What is needed: Reproduce the records word for word, from the first line to the line containing "cadmium(II) bromide [R-3m]".

(Stored dataset items)
--------------------------------------------------

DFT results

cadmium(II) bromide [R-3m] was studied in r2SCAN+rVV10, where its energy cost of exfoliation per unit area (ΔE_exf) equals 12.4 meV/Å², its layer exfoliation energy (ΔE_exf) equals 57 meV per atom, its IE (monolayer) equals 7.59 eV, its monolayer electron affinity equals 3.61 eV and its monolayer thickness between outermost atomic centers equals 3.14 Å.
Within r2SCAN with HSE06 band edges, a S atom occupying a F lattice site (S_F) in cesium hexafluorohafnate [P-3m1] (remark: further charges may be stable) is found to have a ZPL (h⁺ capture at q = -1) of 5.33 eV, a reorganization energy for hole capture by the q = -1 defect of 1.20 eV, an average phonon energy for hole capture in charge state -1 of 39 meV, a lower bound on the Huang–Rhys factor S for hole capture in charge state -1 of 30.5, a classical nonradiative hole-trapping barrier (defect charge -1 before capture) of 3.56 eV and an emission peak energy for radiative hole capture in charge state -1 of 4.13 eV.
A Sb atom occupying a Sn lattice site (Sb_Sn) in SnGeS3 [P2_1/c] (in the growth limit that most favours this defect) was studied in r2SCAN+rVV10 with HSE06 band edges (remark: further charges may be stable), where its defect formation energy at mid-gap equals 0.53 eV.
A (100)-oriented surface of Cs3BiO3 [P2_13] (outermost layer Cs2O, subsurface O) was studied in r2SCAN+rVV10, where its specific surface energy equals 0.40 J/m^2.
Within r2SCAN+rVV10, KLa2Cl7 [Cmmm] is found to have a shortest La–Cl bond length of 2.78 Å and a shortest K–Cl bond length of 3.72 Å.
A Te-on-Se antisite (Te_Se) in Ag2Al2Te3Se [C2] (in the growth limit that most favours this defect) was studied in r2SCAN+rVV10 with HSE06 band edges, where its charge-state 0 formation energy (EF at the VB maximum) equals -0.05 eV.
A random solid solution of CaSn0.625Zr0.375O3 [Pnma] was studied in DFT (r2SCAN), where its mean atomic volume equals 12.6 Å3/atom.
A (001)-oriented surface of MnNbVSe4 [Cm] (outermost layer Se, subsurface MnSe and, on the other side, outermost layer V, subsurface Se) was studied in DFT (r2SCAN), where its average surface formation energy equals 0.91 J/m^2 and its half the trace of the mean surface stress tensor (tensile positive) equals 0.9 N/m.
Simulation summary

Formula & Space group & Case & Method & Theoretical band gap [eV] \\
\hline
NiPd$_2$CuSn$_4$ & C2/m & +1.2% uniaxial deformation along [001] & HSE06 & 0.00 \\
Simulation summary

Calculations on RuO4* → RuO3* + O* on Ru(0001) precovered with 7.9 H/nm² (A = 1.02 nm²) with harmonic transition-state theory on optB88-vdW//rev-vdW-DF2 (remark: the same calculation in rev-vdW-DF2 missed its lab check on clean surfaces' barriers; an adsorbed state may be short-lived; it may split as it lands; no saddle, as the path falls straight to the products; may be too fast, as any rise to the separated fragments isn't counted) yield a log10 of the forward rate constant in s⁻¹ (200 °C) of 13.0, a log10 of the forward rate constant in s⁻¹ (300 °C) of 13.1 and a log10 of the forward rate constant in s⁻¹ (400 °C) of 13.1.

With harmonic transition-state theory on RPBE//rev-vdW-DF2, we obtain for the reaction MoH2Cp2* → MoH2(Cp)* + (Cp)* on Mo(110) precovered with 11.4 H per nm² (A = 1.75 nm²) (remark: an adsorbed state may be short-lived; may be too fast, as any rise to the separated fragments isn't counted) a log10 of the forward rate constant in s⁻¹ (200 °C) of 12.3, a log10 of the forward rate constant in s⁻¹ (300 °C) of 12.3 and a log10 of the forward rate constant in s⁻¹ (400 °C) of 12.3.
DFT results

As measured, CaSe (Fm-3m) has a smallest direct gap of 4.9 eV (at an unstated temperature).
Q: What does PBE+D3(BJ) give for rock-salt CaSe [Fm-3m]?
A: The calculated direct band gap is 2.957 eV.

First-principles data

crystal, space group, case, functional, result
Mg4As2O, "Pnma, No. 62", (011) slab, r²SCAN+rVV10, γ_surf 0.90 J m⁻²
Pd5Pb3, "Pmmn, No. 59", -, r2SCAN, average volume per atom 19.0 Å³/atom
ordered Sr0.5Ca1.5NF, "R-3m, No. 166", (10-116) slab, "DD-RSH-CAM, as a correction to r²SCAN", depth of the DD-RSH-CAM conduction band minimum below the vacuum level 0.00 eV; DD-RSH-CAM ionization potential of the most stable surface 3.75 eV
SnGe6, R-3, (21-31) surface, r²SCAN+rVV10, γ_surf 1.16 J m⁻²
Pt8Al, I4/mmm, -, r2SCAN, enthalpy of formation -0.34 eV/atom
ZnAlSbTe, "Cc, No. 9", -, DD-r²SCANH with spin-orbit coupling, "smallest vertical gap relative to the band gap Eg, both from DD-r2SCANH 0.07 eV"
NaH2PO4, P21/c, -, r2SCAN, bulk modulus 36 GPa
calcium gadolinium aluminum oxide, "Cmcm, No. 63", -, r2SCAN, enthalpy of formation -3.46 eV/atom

--------------------------------------------------

Solution to this task:
DFT results

cadmium(II) bromide [R-3m] was studied in r2SCAN+rVV10, where its energy cost of exfoliation per unit area (ΔE_exf) equals 12.4 meV/Å², its layer exfoliation energy (ΔE_exf) equals 57 meV per atom, its IE (monolayer) equals 7.59 eV, its monolayer electron affinity equals 3.61 eV and its monolayer thickness between outermost atomic centers equals 3.14 Å.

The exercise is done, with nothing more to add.